## TEXT PASSAGE:
· · · · ·
How to implement join-fields with Spring Data Elasticsearch 4.0.0

Hi,

I am using Spring Data Elasticsearch 4.0.0 and I would like to establish a parent-child-relationship between my entities. I found out that @JoinTypeRelation comes with version 4.1.X, but unfortunately, I am stuck with 4.0.0. The official documentation does not have any information about how to implement join-fields, but I hope there is still a way to do it.

In order to give some more detailed information: Since types are no longer supported in ES 7.6.2, I merged my two entities, parent and child, into a single class which holds either parent or child information, but never both.

@Document(indexName = "my_index")
public class ParentOrChild {

    @Id
    private String _id;

    @Field(type = FieldType.Keyword)
    private String someParentProperty;

    @Field(type = FieldType.Keyword)
    private String someChildProperty;

    // getters and setters
}

Now I would like to create a join-field so that entities that represent a child can reference another entitiy that represents a parent. My goal is to later find parent entities by searching for properties of their children like this:

GET my_index/_search
{
    "query": {
        "has_child" : {
            "type" : "_doc",
            "query" : {
                "fuzzy" : {
                    "someChildProperty" : "value"
                }
            }
        }
    }
}

I appreciate any hints you can give me.

Welcome!

I'm not going to comment on the spring side as I don't know how this is implemented in the next version and if there's a workaround.
The only workaround I can imagine is by providing manually the mapping and writing manually the queries.

That being said, before going further, are you sure that you must use a relationship model in elasticsearch? Is there anything that prevents you of denormalizing your data and avoid doing joins?

IMO joins should be used only when nothing else is possible. At least if you want the application to be the fastest as possible.
· · · · ·
## WORK TASK:
Use the forum thread on join-fields in Spring Data Elasticsearch to answer these questions.
(a) With which version does @JoinTypeRelation come, according to the thread?
(b) What index name is given in the @Document annotation?
(c) What is the only workaround that the reply can imagine?

## AVAILABLE DATA:
· · · · ·
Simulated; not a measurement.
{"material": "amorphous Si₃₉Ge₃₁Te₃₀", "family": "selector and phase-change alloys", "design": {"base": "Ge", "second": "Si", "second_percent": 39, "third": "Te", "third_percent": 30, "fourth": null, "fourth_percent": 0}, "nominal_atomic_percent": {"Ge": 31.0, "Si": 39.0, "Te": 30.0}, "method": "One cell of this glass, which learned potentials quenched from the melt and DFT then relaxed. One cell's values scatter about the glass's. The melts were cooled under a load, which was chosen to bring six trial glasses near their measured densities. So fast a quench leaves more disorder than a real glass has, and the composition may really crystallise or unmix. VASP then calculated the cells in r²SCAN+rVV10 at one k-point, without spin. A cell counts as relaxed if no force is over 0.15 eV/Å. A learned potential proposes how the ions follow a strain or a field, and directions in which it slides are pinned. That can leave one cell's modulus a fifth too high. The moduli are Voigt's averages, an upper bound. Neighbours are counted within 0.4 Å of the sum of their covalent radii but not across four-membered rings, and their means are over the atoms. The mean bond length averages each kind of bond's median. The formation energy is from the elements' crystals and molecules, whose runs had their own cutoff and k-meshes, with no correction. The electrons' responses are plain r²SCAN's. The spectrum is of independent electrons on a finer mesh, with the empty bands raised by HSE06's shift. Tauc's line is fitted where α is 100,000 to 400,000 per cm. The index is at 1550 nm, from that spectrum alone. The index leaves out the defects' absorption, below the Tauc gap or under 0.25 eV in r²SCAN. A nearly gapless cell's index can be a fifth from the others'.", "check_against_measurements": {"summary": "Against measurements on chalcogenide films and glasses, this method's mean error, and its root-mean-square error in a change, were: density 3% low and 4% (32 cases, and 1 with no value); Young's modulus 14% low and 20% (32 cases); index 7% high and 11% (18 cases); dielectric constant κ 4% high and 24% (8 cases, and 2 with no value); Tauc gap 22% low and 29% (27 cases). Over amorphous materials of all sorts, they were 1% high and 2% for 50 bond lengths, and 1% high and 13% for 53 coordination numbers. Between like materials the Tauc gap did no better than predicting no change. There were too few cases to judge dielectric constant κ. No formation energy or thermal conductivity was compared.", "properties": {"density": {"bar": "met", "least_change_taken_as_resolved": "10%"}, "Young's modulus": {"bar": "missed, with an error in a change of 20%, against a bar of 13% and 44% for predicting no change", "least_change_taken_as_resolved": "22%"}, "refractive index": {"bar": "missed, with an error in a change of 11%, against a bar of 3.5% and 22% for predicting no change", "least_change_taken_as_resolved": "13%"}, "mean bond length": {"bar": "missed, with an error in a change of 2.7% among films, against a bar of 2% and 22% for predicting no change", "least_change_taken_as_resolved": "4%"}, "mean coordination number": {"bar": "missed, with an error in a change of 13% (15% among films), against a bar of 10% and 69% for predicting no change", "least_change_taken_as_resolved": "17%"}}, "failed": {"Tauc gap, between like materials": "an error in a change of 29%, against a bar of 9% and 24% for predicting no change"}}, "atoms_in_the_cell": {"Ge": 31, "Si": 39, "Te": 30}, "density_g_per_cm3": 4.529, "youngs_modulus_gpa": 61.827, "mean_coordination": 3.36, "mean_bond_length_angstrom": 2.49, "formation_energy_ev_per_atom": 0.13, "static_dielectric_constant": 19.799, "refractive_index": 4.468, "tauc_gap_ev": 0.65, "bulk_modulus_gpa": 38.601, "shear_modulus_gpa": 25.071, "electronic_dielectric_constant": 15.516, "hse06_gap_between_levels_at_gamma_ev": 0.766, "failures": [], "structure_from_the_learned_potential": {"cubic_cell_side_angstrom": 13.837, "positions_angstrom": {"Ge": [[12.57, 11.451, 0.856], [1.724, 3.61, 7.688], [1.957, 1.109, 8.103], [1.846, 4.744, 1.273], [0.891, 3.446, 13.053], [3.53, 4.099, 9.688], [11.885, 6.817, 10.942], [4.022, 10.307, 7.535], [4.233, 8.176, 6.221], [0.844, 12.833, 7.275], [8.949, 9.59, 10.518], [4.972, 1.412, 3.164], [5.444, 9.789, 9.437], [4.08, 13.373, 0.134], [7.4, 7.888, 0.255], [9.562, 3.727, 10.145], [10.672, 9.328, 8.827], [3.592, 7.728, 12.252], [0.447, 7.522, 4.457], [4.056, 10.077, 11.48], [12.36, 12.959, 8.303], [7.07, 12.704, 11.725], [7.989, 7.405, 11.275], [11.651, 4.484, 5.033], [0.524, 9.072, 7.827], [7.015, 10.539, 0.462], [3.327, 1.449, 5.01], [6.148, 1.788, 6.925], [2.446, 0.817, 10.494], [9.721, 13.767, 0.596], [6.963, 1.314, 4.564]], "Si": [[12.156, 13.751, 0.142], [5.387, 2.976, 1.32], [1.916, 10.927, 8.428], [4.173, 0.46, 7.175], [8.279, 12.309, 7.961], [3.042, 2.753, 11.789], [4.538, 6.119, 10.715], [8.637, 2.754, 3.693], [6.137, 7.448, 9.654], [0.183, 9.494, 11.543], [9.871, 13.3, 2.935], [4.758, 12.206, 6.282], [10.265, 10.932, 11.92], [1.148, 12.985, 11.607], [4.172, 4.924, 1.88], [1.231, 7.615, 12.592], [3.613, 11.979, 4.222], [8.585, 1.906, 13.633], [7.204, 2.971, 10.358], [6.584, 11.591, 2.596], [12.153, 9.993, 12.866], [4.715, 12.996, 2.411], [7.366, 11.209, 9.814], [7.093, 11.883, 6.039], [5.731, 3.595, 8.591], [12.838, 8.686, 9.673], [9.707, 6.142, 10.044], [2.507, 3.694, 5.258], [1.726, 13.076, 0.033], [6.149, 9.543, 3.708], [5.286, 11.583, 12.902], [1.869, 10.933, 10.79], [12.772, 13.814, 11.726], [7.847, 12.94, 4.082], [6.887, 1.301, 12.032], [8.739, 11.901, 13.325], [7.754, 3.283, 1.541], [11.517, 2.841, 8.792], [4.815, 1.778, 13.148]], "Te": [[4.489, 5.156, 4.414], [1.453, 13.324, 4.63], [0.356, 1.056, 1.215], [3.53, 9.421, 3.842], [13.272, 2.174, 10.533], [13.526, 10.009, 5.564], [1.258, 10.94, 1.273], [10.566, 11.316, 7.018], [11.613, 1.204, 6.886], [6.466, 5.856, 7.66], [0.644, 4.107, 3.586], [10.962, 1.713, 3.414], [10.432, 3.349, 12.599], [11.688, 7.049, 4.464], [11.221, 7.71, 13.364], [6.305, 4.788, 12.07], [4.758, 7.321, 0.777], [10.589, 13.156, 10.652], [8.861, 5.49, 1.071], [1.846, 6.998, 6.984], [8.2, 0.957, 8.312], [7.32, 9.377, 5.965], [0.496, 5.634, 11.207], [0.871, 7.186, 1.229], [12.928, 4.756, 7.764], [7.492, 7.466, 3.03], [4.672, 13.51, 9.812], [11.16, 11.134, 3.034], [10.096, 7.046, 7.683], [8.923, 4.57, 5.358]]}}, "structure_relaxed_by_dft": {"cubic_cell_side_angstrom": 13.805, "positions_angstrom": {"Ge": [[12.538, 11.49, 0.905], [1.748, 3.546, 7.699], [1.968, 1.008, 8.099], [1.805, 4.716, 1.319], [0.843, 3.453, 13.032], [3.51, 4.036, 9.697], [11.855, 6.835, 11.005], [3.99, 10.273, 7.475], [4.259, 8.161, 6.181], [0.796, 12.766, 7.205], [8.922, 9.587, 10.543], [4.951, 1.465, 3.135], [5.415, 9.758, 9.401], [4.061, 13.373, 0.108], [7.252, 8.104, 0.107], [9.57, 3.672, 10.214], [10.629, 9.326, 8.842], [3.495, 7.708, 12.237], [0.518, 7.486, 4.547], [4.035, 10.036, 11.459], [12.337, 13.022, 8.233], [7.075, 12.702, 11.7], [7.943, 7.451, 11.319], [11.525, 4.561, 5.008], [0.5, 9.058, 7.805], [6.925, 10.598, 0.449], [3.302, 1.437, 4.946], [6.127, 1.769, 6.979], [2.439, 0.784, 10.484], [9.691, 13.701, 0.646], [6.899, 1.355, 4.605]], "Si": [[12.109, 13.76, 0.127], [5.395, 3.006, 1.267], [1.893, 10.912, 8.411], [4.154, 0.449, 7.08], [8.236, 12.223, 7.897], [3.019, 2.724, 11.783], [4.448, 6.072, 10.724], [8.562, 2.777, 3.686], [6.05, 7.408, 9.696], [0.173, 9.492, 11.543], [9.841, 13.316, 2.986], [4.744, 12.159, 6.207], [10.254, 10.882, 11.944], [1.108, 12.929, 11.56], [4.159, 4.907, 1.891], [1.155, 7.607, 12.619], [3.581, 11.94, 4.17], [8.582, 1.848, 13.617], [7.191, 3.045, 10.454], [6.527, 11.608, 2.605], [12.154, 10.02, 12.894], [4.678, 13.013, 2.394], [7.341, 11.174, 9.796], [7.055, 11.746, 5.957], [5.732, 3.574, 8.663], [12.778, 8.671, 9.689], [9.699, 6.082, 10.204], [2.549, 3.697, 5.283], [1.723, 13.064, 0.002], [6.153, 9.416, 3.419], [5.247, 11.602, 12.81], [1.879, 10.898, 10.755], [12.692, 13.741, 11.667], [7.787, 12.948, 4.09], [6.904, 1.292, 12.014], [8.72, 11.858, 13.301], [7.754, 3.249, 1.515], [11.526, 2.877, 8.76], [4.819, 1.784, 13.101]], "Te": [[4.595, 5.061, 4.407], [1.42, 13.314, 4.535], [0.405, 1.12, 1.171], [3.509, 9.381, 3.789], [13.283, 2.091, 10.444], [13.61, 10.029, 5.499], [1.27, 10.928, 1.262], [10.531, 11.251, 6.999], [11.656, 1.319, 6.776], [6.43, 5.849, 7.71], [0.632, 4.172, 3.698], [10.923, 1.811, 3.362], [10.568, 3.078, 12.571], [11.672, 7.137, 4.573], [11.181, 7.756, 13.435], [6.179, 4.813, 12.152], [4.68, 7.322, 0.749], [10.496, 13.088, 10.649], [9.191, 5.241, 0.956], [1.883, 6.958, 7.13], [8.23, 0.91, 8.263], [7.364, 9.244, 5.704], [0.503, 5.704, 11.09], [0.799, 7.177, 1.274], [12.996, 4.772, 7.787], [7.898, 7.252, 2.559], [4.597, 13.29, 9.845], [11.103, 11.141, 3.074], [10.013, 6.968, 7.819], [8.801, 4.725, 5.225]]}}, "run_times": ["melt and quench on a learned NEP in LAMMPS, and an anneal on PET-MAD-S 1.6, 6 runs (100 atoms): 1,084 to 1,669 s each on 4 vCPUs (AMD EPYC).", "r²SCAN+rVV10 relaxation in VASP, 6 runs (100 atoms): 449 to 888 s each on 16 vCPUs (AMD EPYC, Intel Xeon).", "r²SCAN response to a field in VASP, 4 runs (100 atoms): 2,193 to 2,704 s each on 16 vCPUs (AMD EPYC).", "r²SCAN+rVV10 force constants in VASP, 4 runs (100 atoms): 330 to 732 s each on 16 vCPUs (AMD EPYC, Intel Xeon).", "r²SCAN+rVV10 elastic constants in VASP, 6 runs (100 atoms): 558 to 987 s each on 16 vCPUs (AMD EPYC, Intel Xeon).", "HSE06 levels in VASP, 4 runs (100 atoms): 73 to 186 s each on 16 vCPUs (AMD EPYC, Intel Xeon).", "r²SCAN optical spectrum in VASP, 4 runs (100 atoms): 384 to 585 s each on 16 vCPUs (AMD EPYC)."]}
· · · · ·
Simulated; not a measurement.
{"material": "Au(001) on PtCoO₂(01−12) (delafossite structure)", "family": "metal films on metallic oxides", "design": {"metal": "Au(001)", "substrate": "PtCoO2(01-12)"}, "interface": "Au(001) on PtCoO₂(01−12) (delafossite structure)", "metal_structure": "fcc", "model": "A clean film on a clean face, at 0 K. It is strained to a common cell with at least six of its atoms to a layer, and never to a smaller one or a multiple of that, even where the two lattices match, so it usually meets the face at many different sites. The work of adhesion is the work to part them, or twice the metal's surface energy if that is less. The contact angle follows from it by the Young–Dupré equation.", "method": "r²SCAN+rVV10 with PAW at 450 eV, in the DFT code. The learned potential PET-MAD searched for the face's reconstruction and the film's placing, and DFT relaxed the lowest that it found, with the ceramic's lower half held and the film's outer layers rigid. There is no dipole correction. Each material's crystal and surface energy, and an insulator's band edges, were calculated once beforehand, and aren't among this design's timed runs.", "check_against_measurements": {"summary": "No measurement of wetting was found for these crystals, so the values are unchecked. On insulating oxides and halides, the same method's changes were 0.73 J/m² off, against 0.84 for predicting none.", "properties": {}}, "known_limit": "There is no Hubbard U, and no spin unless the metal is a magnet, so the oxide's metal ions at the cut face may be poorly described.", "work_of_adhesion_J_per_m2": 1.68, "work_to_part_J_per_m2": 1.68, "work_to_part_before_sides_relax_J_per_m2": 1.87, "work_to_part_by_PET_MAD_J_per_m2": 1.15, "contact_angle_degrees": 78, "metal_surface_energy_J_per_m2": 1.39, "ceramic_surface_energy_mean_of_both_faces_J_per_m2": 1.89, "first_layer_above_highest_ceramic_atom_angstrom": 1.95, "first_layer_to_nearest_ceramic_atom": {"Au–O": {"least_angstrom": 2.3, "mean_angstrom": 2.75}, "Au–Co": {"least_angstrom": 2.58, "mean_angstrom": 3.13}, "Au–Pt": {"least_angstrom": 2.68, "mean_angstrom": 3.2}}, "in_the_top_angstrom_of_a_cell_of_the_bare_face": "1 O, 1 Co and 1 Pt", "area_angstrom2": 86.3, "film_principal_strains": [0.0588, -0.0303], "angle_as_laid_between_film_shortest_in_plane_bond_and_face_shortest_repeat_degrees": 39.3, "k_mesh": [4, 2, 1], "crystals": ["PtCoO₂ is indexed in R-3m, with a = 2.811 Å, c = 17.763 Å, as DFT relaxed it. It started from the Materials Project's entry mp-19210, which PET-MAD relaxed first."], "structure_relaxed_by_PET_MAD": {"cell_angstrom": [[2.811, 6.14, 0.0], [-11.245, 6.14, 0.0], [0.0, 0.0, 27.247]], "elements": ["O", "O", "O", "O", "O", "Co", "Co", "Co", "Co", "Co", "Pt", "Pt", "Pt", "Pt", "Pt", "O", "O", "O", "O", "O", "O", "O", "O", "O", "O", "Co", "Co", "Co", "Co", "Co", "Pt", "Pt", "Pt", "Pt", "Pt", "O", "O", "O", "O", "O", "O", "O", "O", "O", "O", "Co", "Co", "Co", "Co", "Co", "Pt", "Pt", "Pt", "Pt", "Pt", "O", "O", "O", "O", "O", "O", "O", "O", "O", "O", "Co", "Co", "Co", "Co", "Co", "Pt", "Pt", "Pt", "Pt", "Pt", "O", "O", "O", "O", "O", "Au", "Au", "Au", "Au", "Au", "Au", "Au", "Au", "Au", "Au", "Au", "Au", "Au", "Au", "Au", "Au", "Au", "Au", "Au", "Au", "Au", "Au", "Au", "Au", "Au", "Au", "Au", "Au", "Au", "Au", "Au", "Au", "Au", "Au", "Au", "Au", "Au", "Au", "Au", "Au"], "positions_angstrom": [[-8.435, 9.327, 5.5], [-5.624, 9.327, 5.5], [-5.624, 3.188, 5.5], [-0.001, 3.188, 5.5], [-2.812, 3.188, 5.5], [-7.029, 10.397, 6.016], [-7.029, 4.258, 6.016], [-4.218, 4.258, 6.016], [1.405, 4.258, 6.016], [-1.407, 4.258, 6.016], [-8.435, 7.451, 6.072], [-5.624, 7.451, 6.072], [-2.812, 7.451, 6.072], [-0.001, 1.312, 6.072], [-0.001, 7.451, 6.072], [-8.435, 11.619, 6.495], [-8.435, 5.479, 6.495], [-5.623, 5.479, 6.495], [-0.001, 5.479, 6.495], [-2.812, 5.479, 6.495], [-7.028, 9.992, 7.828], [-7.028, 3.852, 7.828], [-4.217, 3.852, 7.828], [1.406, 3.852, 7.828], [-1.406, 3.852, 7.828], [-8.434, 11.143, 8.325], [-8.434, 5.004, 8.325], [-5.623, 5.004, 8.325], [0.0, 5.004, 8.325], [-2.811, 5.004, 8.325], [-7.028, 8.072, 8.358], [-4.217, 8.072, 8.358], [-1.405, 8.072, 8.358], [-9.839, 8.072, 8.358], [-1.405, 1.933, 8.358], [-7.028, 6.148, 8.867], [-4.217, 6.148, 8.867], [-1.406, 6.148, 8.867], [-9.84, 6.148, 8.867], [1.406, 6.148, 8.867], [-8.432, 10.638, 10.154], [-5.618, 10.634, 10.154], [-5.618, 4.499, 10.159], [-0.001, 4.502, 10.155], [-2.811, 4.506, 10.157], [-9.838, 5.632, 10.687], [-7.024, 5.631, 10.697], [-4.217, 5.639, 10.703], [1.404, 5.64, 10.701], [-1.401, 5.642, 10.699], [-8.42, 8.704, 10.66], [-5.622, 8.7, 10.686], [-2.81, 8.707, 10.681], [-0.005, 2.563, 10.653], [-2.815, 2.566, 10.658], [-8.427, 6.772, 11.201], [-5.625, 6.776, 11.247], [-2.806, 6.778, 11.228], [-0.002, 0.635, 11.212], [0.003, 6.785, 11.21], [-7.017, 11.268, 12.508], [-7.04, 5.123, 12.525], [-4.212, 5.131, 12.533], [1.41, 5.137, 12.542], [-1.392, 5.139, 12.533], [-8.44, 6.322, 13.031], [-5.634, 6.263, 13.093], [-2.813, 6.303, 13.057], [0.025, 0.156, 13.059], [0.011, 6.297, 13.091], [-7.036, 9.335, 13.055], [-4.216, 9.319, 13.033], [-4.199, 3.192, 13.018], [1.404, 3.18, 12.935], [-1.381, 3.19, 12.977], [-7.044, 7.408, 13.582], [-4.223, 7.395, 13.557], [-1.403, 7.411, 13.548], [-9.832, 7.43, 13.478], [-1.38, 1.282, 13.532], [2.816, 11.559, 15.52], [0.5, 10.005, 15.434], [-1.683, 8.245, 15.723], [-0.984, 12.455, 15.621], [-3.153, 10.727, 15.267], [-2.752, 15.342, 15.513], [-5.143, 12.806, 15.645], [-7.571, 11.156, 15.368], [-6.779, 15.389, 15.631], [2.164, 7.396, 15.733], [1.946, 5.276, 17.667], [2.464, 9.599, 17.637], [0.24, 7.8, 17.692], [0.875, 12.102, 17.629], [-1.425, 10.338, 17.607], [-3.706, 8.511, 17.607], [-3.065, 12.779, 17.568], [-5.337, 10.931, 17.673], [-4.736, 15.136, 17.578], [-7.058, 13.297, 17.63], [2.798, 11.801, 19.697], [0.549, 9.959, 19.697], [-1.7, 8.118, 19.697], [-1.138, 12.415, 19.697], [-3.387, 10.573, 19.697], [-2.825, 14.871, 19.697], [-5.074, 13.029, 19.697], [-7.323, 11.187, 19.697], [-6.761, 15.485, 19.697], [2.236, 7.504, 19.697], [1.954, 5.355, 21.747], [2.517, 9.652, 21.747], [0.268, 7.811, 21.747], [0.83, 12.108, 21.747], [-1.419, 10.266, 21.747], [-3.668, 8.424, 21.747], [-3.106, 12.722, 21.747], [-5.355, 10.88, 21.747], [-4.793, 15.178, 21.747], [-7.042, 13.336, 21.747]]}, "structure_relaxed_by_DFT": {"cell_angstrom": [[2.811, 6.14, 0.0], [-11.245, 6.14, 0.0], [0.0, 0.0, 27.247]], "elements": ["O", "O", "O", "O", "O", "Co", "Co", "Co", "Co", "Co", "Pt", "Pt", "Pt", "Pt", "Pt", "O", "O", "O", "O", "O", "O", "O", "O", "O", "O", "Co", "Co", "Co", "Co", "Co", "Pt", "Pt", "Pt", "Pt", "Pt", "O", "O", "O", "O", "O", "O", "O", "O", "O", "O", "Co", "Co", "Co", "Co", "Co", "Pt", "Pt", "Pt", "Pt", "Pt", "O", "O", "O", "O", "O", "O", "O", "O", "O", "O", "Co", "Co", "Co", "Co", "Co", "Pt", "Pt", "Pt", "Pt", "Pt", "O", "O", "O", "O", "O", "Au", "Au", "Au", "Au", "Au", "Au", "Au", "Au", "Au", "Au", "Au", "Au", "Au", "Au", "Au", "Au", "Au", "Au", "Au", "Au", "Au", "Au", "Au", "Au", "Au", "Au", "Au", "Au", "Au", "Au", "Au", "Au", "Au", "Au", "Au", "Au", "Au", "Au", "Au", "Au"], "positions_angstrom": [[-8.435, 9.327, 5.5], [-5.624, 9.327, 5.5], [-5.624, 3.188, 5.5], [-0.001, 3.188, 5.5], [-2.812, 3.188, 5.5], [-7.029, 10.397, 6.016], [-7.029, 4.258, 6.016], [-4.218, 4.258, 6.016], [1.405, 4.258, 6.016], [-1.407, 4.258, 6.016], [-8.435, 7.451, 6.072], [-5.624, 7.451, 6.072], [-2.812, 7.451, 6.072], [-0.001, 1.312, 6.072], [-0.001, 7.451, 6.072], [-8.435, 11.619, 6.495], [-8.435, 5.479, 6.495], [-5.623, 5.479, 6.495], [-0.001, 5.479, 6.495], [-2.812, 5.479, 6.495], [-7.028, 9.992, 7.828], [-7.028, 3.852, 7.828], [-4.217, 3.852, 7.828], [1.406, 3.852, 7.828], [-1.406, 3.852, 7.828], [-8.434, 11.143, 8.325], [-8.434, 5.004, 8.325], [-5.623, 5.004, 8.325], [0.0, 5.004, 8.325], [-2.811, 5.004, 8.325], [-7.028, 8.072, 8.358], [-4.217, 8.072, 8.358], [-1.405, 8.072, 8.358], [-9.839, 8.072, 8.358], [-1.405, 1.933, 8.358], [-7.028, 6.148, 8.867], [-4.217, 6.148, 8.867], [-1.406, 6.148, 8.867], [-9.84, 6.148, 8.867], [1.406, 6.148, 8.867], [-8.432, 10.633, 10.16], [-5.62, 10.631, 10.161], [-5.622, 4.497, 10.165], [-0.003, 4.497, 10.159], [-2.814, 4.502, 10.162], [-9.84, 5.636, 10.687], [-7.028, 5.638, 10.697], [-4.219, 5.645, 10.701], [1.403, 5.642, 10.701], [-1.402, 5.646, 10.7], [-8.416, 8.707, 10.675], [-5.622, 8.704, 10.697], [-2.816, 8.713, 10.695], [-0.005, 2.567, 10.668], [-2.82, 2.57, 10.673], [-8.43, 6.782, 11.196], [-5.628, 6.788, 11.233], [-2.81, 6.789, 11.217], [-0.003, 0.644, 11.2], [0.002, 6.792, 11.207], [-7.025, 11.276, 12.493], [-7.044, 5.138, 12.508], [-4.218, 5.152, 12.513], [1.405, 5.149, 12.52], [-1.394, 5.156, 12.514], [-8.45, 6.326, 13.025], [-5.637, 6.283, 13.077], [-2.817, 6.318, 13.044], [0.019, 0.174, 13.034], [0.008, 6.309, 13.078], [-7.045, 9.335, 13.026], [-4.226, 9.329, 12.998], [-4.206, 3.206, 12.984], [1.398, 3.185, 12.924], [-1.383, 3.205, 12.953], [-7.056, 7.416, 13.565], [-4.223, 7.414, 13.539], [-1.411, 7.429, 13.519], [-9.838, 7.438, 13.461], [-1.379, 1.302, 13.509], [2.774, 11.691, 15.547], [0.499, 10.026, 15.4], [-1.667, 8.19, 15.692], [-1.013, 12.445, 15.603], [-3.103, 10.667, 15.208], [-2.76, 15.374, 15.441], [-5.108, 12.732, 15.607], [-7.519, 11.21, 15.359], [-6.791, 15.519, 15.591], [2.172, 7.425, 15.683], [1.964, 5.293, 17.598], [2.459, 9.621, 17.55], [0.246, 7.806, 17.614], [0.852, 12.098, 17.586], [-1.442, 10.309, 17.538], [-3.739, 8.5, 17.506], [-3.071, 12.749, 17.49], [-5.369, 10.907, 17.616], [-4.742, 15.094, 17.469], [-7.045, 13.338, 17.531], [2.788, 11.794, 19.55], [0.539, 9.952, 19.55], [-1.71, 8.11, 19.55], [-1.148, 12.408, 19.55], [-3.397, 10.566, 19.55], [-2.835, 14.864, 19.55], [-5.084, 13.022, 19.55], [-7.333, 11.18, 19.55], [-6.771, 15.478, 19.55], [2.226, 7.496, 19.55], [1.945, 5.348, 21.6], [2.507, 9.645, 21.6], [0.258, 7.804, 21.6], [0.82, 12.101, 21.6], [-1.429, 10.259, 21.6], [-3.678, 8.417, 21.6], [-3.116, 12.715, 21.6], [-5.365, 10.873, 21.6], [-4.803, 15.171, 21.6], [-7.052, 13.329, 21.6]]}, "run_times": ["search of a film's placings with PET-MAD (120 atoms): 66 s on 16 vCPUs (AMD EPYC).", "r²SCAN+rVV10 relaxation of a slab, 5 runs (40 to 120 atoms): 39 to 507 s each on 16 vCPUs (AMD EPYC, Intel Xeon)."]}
· · · · ·
## WRITTEN SOLUTION:
(a) It comes with version 4.1.X.
(b) The index name is "my_index".
(c) The only workaround it can imagine is providing the mapping manually and writing the queries manually.